We’d love to hear a story of resilience from your journey.
It is easy to forget how human we are. The most resilience I have found within myself was within my ability to stay human while the mountain of to-dos piled up on my doorstep ON TOP of the woes of being a young woman in my 20s (I was 27 when I started my business). I had SO MANY BILLS and suddenly my ability to pay rent/ support myself all relied on the success of this tiny little business.
I had a long term partner when I opened idyll who by proximity and circumstance had become my main source of support for the shop. I cannot under-sell the amount of help he offered to the shop on top of starting his own business, but the greatest support he offered was quite literally making sure that I ate and slept and to be a sounding board of reason for all of my ideas.
A year into the business, we decided to part ways, leaving me to run the shop, take over his portion of our rent at home, AND run the business entirely on my own. To say that this period of reckoning was chaos, would be an understatement. In fact, it was so painful, it is hard for me to recall specifics from this period of life. I went into full survival mode, doing what had to be done for the shop, and also trying my best to keep myself in one piece. In April 2022 my grandmother passed, intensifying a period of intense pain.
To be honest, everything about that year made me want to quit.
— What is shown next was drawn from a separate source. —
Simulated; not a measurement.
{"series": "A molecule breaks one of a surface atom's bonds (the etchant: HF; the proton's relay: NH₃; the atom's end groups: (OH); the atom's bonds to the solid: 3; the kind of bond: one to the solid)", "what_changes": "the surface and its site, and where an atom has unlike bonds the one that breaks", "about": "These values are gathered from the members' own records, and the series may have further members that aren't given here. A pair of members is compared in the methods that have both. The methods disagree on it if two put it in opposite orders, each by more than any stated margin, and it's otherwise too close to tell if one is within that margin. Signs are counted likewise. A percentage is null where the mean size is within the margin. Agreement between methods doesn't show that they're right.", "quantities": [{"quantity": "the barrier from the lowest earlier minimum on the surface to the saddle, in eV", "methods_and_checks": [{"for": ["amorphous Si₂N₂O with 1.7 NH₂, 3.4 OH and 3.4 NH per nm²; site 1; (*NH)₂(*O)Si(OH); bond to *NH (a back bond)"], "about": "Plane-wave PAW DFT on slabs in VASP 6.6.1, with no zero-point terms. A learned potential proposed the structures, r²SCAN+rVV10 converged them, and any other method is a single point on those. Where 19 saddles from the same search were set against experiments, mostly for small molecules on silicon and metals, r²SCAN+rVV10's energy from the gas was off by 0.38 eV on average (76% of their mean size), and too low in 18. Against seven measured activation energies of eliminations from silanes, halodisilanes and germanes in the gas, r²SCAN+rVV10 with zero-point terms was off by 0.18 eV on average (8%), and missed our mark on the changes between like reactions (0.28 eV off, or about 100% of their mean size). On those molecules ωB97M-V (7%) and CCSD(T) (5%) met our marks. The highest step of one atom's removal didn't predict the measured activation energies of eight whole etches of Si and SiO₂, and missed our mark. Four of those, all by halogens or their atoms, had a stage for which no path to a stable product was found, and the other four were off by 1.0 eV on average (about 80%). These checks, and any counts of repeated searches, are from calculations in our DFT code, another code. The quickest 15 of 28 steps that were searched afresh in both codes had the same outcomes, and their r²SCAN+rVV10 barriers and other energies differed by a mean 0.012 eV (about 1%), and at most 0.04 eV. The other 13 are pending. RPBE has no dispersion term, so can put a state that dispersion binds, as it does a large adsorbed molecule, far too high. The methods' agreement is therefore also counted without it."}, {"for": ["α-quartz SiO₂(10-10) with 7.6 vicinal silanols per nm²; site 1; (*O)₃Si(OH); bond to *O (a back bond)", "β-Si₃N₄(0001) with 6.0 OH and 6.0 NH per nm²; site 1; (*N)₂(*NH)Si(OH); bond to *N (a back bond)", "β-Si₃N₄(0001) with 6.0 OH and 6.0 NH per nm²; site 1; (*N)₂(*NH)Si(OH); bond to *NH (a back bond)"], "about": "Plane-wave PAW DFT on slabs in VASP 6.6.1, with no zero-point terms. A learned potential proposed the structures, r²SCAN+rVV10 converged them, and any other method is a single point on those. Where 19 saddles from the same search were set against experiments, mostly for small molecules on silicon and metals, r²SCAN+rVV10's energy from the gas was off by 0.38 eV on average (76% of their mean size), and too low in 18. Against seven measured activation energies of eliminations from silanes, halodisilanes and germanes in the gas, r²SCAN+rVV10 with zero-point terms was off by 0.18 eV on average (8%), and missed our mark on the changes between like reactions (0.28 eV off, or about 100% of their mean size). On those molecules ωB97M-V (7%) and CCSD(T) (5%) met our marks. The highest step of one atom's removal didn't predict the measured activation energies of eight whole etches of Si and SiO₂, and missed our mark. Four of those, all by halogens or their atoms, had a stage for which no path to a stable product was found, and the other four were off by 1.0 eV on average (about 80%). These checks, and any counts of repeated searches, are from calculations in our DFT code, another code. The quickest 15 of 28 steps that were searched afresh in both codes had the same outcomes, and their r²SCAN+rVV10 barriers and other energies differed by a mean 0.012 eV (about 1%), and at most 0.04 eV. The other 13 are pending. RPBE has no dispersion term, so can put a state that dispersion binds, as it does a large adsorbed molecule, far too high. The methods' agreement is therefore also counted without it. A value “on a cluster” is a hybrid's on the slab, corrected to the named method on a cluster that is cut from it, and so isn't independent of that hybrid's."}], "members": [{"member": "amorphous Si₂N₂O with 1.7 NH₂, 3.4 OH and 3.4 NH per nm²; site 1; (*NH)₂(*O)Si(OH); bond to *NH (a back bond)", "note": "Its own record lists a doubt.", "r²SCAN+rVV10": 0.77, "HSE06-D3(BJ)": 0.78, "rev-vdW-DF2": 0.75, "RPBE": 1.11}, {"member": "α-quartz SiO₂(10-10) with 7.6 vicinal silanols per nm²; site 1; (*O)₃Si(OH); 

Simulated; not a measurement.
{"material": "P6₃/mmc Ti₃Al(0001) on I4₁/amd Mo₂N(001)", "family": "joints between two conductors", "design": {"substrate": "Mo2N", "film": "Ti3Al", "fit": 1}, "method": "One abrupt interface between two stoichiometric slabs in vacuum, at 0 K, with the film strained to the substrate. Indices are on the axes of each space group's standard setting. Each crystal was relaxed beforehand in r²SCAN+rVV10 in VASP. The learned potential PET-MAD ranked its faces and endings, and with D3 chose the arrangement, and but for magnetic metals and some other magnets set the film's thinning and inner displacements and each slab's far face, which DFT holds as they are. r²SCAN+rVV10 in our DFT code (PAW, 480 eV, dipole correction) relaxed up to 6 Å on each side of the interface, and the same atoms of each slab alone, for up to three pairs of endings. The values are those of the pair with the highest work of separation less the cost of its two cuts, which is the potential's less what the bare slabs gain in DFT.", "check_against_measurements": {"summary": "The works were compared with published values for 30 pairs. The 6 pairs of solid elements, whose values rest on estimated surface energies, were 0.27 J/m² off (root mean square), but the 24 of a metal on a carbide, nitride or boride, mostly measured as liquid drops and then raised by 28% (the median by which the solid metals' calculated surface energies exceed their liquids' measured surface tensions), were 1.3 J/m² too high on average, and their differences hardly beat predicting none (1.15 against 1.26 J/m²). The work functions of 41 faces, nearly all of elements, were 0.31 eV off, and 0.11 eV too low on average. Works between other compounds, and the distance, are unchecked. About a fifth of the library was added after this comparison: most of its magnets, ordered alloys and semimetals, every crystal of over 24 atoms, and those with Pr, Nd or a noble gas.", "properties": {"work of separation": {"bar": "missed, with an error in a change of 1.18 J/m², against a bar of 0.45 and 1.44 for predicting no change", "least_change_taken_as_resolved": "1.45 J/m²"}, "contact potential": {"bar": "missed, with an error in a change of 0.41 eV, against a bar of 0.30 and 0.82 for predicting no change", "least_change_taken_as_resolved": "0.45 eV"}}}, "warnings": ["Nothing tests how far the two crystals would react in time, or whether this interface could be grown. Other faces, endings or oxygen contents can give very different values."], "substrate": {"formula": "Mo2N", "space_group": "I4_1/amd", "lattice_lengths_A": [4.255, 4.255, 7.913], "face": "(001)", "cells_in_the_ending": 1, "outer_planes_before_relaxing": "Mo₂N, Mo₂N at 2.1 Å", "on_the_relaxed_bare_face": "each element's outermost atom lies at a depth of 0.0 Å for N and 0.3 Å for Mo", "bare_work_function_eV": 3.78}, "film": {"formula": "Ti3Al", "space_group": "P6_3/mmc", "lattice_lengths_A": [5.74, 5.74, 4.624], "face": "(0001)", "cells_in_the_ending": 1, "outer_planes_before_relaxing": "Ti₃Al, Ti₃Al at 2.3 Å", "on_the_relaxed_bare_face": "each element's outermost atom lies at a depth of 0.0 Å for Al and 0.1 Å for Ti", "note": "The lattice lengths are the unstrained crystal's, and the bare levels the strained film's.", "bare_work_function_eV": 4.23}, "fit": "3 cells of Ti₃Al(0001) on 5 of Mo₂N(001), with [11-20] along [110], in 90.5 Å² and 150 atoms; the film is strained by +4.8% and +0.9% in the plane and −1.6% along its normal", "values": {"work_of_separation_J_per_m2": 4.08, "shortest_distance_across_A": 2.06, "contact_potential_eV": 0.45}, "standard_errors": {}, "definitions": {"work_of_separation_J_per_m2": "The energy to part the interface into two relaxed slabs, with the film still strained.", "shortest_distance_across_A": "The shortest distance between an atom of the substrate and one of the film.", "contact_potential_eV": "The film's work function less the substrate's, on the bare faces that join."}, "search": ["the learned potential PET-MAD, with D3's dispersion, relaxed 32 placings, and has a work of separation of 4.33 J/m² for this one", "Mo₂N ends, before relaxing and in one cell of its face, in Mo₂N, Mo₂N at 2.1 Å", "Ti₃Al ends, before relaxing and in one cell of its face, in Ti₃Al, Ti₃Al at 2.3 Å"], "other_endings": [], "bonding": "shortest distance across 2.06 Å (Ti–N, the film's atom first); contacts within 1.17 times their covalent radii and 0.7 Å of both atoms' shortest: Ti–N 5.5 per nm² at 2.06–2.23 Å, Ti–Mo 16.6 per nm² at 2.48–3.22 Å, Al–Mo 5.5 per nm² at 2.61–2.95 Å", "structure": {"cell_A": [[4.255, 4.255, 0.0], [-12.766, 8.51, 0.0], [0.0, 0.0, 34.56]], "symbols": "Mo N Mo Mo N Mo Mo N Mo Mo N Mo Mo N Mo Mo N Mo Mo N Mo Mo N Mo Mo N Mo Mo N Mo Mo N Mo Mo N Mo Mo N Mo Mo N Mo Mo N Mo Mo N Mo Mo N Mo Mo N Mo Mo N Mo Mo N Mo Mo N Mo Mo N Mo Mo N Mo Mo N Mo Mo N Mo Mo N Mo Mo N Mo Mo N Mo Mo N Mo Mo N Mo Ti Ti Ti Al Ti Ti Ti Al Ti Ti Ti Al Ti Ti Ti Al Ti Ti Ti Al Ti Ti Ti Al Ti Ti Ti Al Ti Ti Ti Al Ti Ti Ti Al Ti Ti Ti Al Ti Ti Ti Al Ti Ti Ti Al Ti Ti Ti Al Ti Ti Ti Al Ti Ti Ti Al", "substrate_atoms": 90, "positions_from_the_learned_potential_A": [[-6.41, 10.77, 6.86], [-8.54, 10.56, 6.56], [-8.52, 8.48, 6.91], [-6.41, 8.52, 8.62], [-6.42, 10.62, 8.86], [-8.54, 6.33, 8.73], [-8.54, 8.53, 10.66], [-6.43, 8.51, 10.74], [-6.37, 10.64, 10.93], [-8.53, 10.64, 12.49], [-8.44, 8.51, 12.74], [-10.58, 8.52, 12.82], [-6.34, 10.65, 14.7], [-8.45, 10.63, 14.52], [-8.47, 8.52, 14.84], [-6.42, 8.48, 16.6], [-6.41, 10.64, 16.85], [-8.64, 6.4, 16.62], [-2.15, 6.51, 6.86], [-4.28, 6.31, 6.56], [-4.27, 4.22, 6.91], [-2.15, 4.26, 8.62], [-2.17, 6.36, 8.86], [-0.03, 6.33, 8.73], [-4.29, 4.28, 10.66], [-2.18, 4.26, 10.74], [-2.11, 6.39, 10.93], [-4.3, 6.38, 12.55], [-4.19, 4.26, 12.77], [-6.32, 4.27, 12.83], [-2.09, 6.4, 14.89], [-4.18, 6.37, 14.62], [-4.21, 4.25, 14.92], [-2.13, 4.15, 16.57], [-2.08, 6.37, 17.08], [0.06, 6.19, 16.76], [-6.41, 6.51, 6.86], [-8.54, 6.31, 6.56], [-4.27, 8.48, 6.91], [-2.15, 8.52, 8.62], [-6.42, 6.36, 8.86], [-4.28, 6.33, 8.73], [-4.29, 8.53, 10.66], [-2.18, 8.51, 10.74], [-6.37, 6.39, 10.93], [-8.49, 6.38, 12.52], [-4.18, 8.5, 12.75], [-6.32, 8.47, 12.83], [-6.33, 6.38, 14.63], [-8.45, 6.38, 14.55], [-4.21, 8.51, 14.87], [-6.33, 4.38, 16.64], [-6.43, 6.41, 16.73], [-4.15, 6.47, 16.72], [2.1, 2.26, 6.86], [-0.03, 2.05, 6.56], [-8.52, 12.73, 6.91], [-10.66, 8.52, 8.62], [2.09, 2.11, 8.86], [-8.54, 10.59, 8.73], [4.22, 4.28, 10.66], [-10.69, 8.51, 10.74], [-10.62, 10.64, 10.93], [-0.03, 2.13, 12.52], [-12.7, 8.51, 12.73], [2.17, 4.28, 12.83], [-10.58, 10.62, 14.66], [0.03, 2.13, 14.56], [-12.7, 8.52, 14.83], [-10.63, 8.49, 16.57], [-10.55, 10.61, 16.72], [-8.46, 10.68, 16.63], [-2.15, 2.26, 6.86], [-0.03, 6.31, 6.56], [-0.01, 4.22, 6.91], [2.1, 4.26, 8.62], [-2.17, 2.11, 8.86], [-0.03, 2.08, 8.73], [-0.03, 4.28, 10.66], [2.08, 4.26, 10.74], [-2.11, 2.13, 10.93], [0.01, 6.39, 12.55], [0.05, 4.26, 12.74], [-2.09, 4.22, 12.84], [-2.11, 2.12, 14.6], [0.0, 6.41, 14.63], [0.05, 4.25, 14.86], [2.25, 4.25, 16.6], [-2.03, 2.1, 16.68], [0.14, 2.14, 16.63], [-5.09, 8.7, 27.89], [-2.43, 8.01, 27.88], [-7.38, 6.4, 27.89], [-4.51, 5.83, 28.0], [-2.93, 6.31, 25.71], [-5.73, 7.06, 25.73], [-4.98, 4.25, 25.71], [-3.56, 9.15, 25.65], [-5.15, 8.69, 23.41], [-2.37, 7.95, 23.41], [-7.36, 6.49, 23.41], [-4.52, 5.85, 23.41], [-2.92, 6.3, 21.23], [-5.7, 7.14, 21.2], [-5.0, 4.25, 21.25], [-3.54, 9.17, 21.13], [-4.94, 8.64, 18.77], [-2.37, 7.71, 18.93], [-7.1, 6.48, 18.75], [-4.56, 5.81, 19.21], [-3.67, 3.03, 27.89], [-1.01, 2.34, 27.88], [-1.71, 4.98, 27.89], [1.16, 4.41, 28.0], [2.75, 4.89, 25.71], [-0.05, 5.64, 25.73], [0.69, 2.83, 25.71], [-2.14, 3.47, 25.65], [-3.73, 3.01, 23.41], [-0.95, 2.27, 23.41], [-1.69, 5.07, 23.41], [1.15, 4.43, 23.41], [2.65, 4.82, 21.1], [-0.08, 5.6, 21.16], [0.58, 2.74, 21.09], [-2.17, 3.45, 21.17], [-3.89, 3.18, 19.03], [-1.47, 2.21, 18.7], [-1.86, 5.09, 18.88], [0.83, 4.33, 18.82], [-10.76, 10.12, 27.89], [-8.11, 9.43, 27.88], [-8.8, 12.08, 27.89], [-10.19, 7.25, 28.0], [-8.6, 7.73, 25.71], [-11.4, 8.48, 25.73], [-6.4, 9.92, 25.71], [-9.24, 10.56, 25.65], [-10.82, 10.11, 23.41], [-8.04, 9.37, 23.41], [-8.78, 12.16, 23.41], [-10.2, 7.26, 23.41], [-8.57, 7.73, 21.16], [-11.32, 8.49, 21.1], [-6.36, 9.93, 21.12], [-9.21, 10.6, 21.08], [-10.69, 10.23, 18.7], [-7.99, 9.18, 18.82], [-8.64, 12.51, 18.73], [-10.07, 7.23, 18.93]], "relaxed_positions_A": [[-6.41, 10.77, 6.86], [-8.54, 10.56, 6.56], [-8.52, 8.48, 6.91], [-6.41, 8.52, 8.62], [-6.42, 10.62, 8.86], [-8.54, 6.33, 8.73], [-8.54, 8.53, 10.66], [-6.43, 8.51, 10.74], [-6.37, 10.64, 10.93], [-8.52, 10.64, 12.54], [-8.5, 8.5, 12.74], [-10.62, 8.51, 12.85], [-6.36, 10.65, 14.73], [-8.5, 10.64, 14.59], [-8.49, 8.53, 14.85], [-6.43, 8.47, 16.63], [-6.44, 10.62, 16.91], [-8.68, 6.44, 16.67], [-2.15, 6.51, 6.86], [-4.28, 6.31, 6.56], [-4.27, 4.22, 6.91], [-2.15, 4.26, 8.62], [-2.17, 6.36, 8.86], [-0.03, 6.33, 8.73], [-4.29, 4.28, 10.66], [-2.18, 4.26, 10.74], [-2.11, 6.39, 10.93], [-4.28, 6.37, 12.57], [-4.25, 4.26, 12.78], [-6.38, 4.27, 12.86], [-2.13, 6.42, 14.91], [-4.23, 6.37, 14.65], [-4.27, 4.24, 14.91], [-2.18, 4.17, 16.62], [-2.13, 6.37, 17.2], [-0.01, 6.26, 16.85], [-6.41, 6.51, 6.86], [-8.54, 6.31, 6.56], [-4.27, 8.48, 6.91], [-2.15, 8.52, 8.62], [-6.42, 6.36, 8.86], [-4.28, 6.33, 8.73], [-4.29, 8.53, 10.66], [-2.18, 8.51, 10.74], [-6.37, 6.39, 10.93], [-8.49, 6.38, 12.54], [-4.24, 8.5, 12.77], [-6.36, 8.48, 12.85], [-6.39, 6.38, 14.65], [-8.49, 6.38, 14.59], [-4.26, 8.5, 14.89], [-6.35, 4.36, 16.69], [-6.46, 6.39, 16.75], [-4.17, 6.45, 16.77], [2.1, 2.26, 6.86], [-0.03, 2.05, 6.56], [-8.52, 12.73, 6.91], [-10.66, 8.52, 8.62], [2.09, 2.11, 8.86], [-8.54, 10.59, 8.73], [4.22, 4.28, 10.66], [-10.69, 8.51, 10.74], [-10.62, 10.64, 10.93], [-0.03, 2.13, 12.55], [-12.76, 8.5, 12.75], [2.12, 4.27, 12.84], [-10.65, 10.61, 14.68], [-0.0, 2.12, 14.6], [-12.73, 8.52, 14.86], [-10.63, 8.5, 16.61], [-10.58, 10.61, 16.75], [-8.48, 10.73, 16.7], [-2.15, 2.26, 6.86], [-0.03, 6.31, 6.56], [-0.01, 4.22, 6.91], [2.1, 4.26, 8.62], [-2.17, 2.11, 8.86], [-0.03, 2.08, 8.73], [-0.03, 4.28, 10.66], [2.08, 4.26, 10.74], [-2.11, 2.13, 10.93], [0.02, 6.39, 12.59], [-0.01, 4.26, 12.77], [-2.13, 4.22, 12.86], [-2.12, 2.11, 14.63], [-0.01, 6.39, 14.7], [-0.0, 4.26, 14.88], [2.24, 4.27, 16.67], [-2.06, 2.12, 16.69], [0.13, 2.16, 16.68], [-5.07, 8.71, 27.97], [-2.41, 8.02, 27.96], [-7.37, 6.41, 27.97], [-4.5, 5.84, 28.08], [-2.91, 6.32, 25.79], [-5.71, 7.07, 25.81], [-4.96, 4.26, 25.79], [-3.54, 9.16, 25.73], [-5.13, 8.7, 23.49], [-2.35, 7.96, 23.49], [-7.34, 6.5, 23.49], [-4.5, 5.86, 23.49], [-2.9, 6.3, 21.3], [-5.71, 7.17, 21.29], [-5.0, 4.25, 21.33], [-3.53, 9.17, 21.21], [-4.95, 8.65, 18.83], [-2.34, 7.7, 18.98], [-7.15, 6.46, 18.81], [-4.57, 5.85, 19.28], [-3.65, 3.04, 27.97], [-1.0, 2.35, 27.96], [-1.69, 5.0, 27.97], [1.18, 4.42, 28.08], [2.77, 4.9, 25.79], [-0.04, 5.65, 25.81], [0.71, 2.84, 25.79], [-2.13, 3.48, 25.73], [-3.71, 3.02, 23.49], [-0.93, 2.28, 23.49], [-1.67, 5.08, 23.49], [1.17, 4.44, 23.49], [2.7, 4.86, 21.17], [-0.06, 5.63, 21.24], [0.64, 2.74, 21.17], [-2.13, 3.46, 21.25], [-3.86, 3.26, 19.14], [-1.52, 2.23, 18.71], [-1.82, 5.1, 18.94], [0.88, 4.36, 18.92], [-10.74, 10.13, 27.97], [-8.09, 9.44, 27.96], [-8.79, 12.09, 27.97], [-10.17, 7.26, 28.08], [-8.58, 7.74, 25.79], [-11.38, 8.49, 25.81], [-6.38, 9.93, 25.79], [-9.22, 10.57, 25.73], [-10.8, 10.12, 23.49], [-8.02, 9.38, 23.49], [-8.76, 12.17, 23.49], [-10.18, 7.27, 23.49], [-8.53, 7.74, 21.23], [-11.32, 8.48, 21.2], [-6.32, 9.94, 21.18], [-9.18, 10.61, 21.15], [-10.71, 10.22, 18.76], [-7.93, 9.22, 18.84], [-8.69, 12.51, 18.78], [-10.06, 7.28, 19.0]], "largest_force_eV_per_A": 0.07}, "run_times": ["structure search with the learned potential PET-MAD and D3 (150 atoms): 258 s on 16 vCPUs (AMD EPYC).", "r²SCAN+rVV10 relaxation of a slab in our DFT code, 3 runs (60 to 150 atoms): 94 to 995 s each on 16 vCPUs (AMD EPYC).", "r²SCAN+rVV10 single point of a slab in our DFT code, 3 runs (60 to 150 atoms): 37 to 315 s each on 16 vCPUs (AMD EPYC, Intel Xeon)."]}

I was barely staying afloat, on top of employing people, on top of needing to meet bottom-lines, on top of paying rent and feeding myself. It was a wild and chaotic scramble, but at the end of the day I didn’t feel I had a choice, so I continued to show up and do what needed to be done. I have regrets about how I showed up, but in the end, I did show up. I was vulnerable, and honest, and was met with a softness I didn’t know before existed.
I applaud any business owner AND person who has had to navigate the stressors of life and heartache amidst showing up and doing your best work. At the end of the day I do believe that our vulnerability is our strength, and that I was only able to persevere through this time by being honest and sharing my story. I am grateful for quite literally every person who was there through it, and I am happy to be on the other side where I am able to show up for my customers in a way that i am proud of.
We often hear about learning lessons – but just as important is unlearning lessons. Have you ever had to unlearn a lesson?
I quite literally learn lessons every day, but the most prevalent one (that I am still learning) is that it is okay to ask for help. I used to see it as a sign of weakness, and these days I find that the only way people can help us a lot of times is to ask for it. As a western culture, we are trained to be self sufficient and to prize individuality. For me, this has translated into being a caretaker and prioritizing other people’s needs above my own (shout out to my fellow people pleasers in the service industry! its why we are good at our jobs!) which led to burn-out and some risky business decisions.
Sometimes, we need to ask our friends and family for help and support, whether it is a coffee or a hand building shelves. I find that I along with many other people have a tendency to suffer in silence, when it is in our best interest to reach out and let people share their talents and gifts with us! The backstory of how I founded my beliefs is too long to type, but the essence is that I am learning how to let people care for me in return and to recognize all the different ways people do it.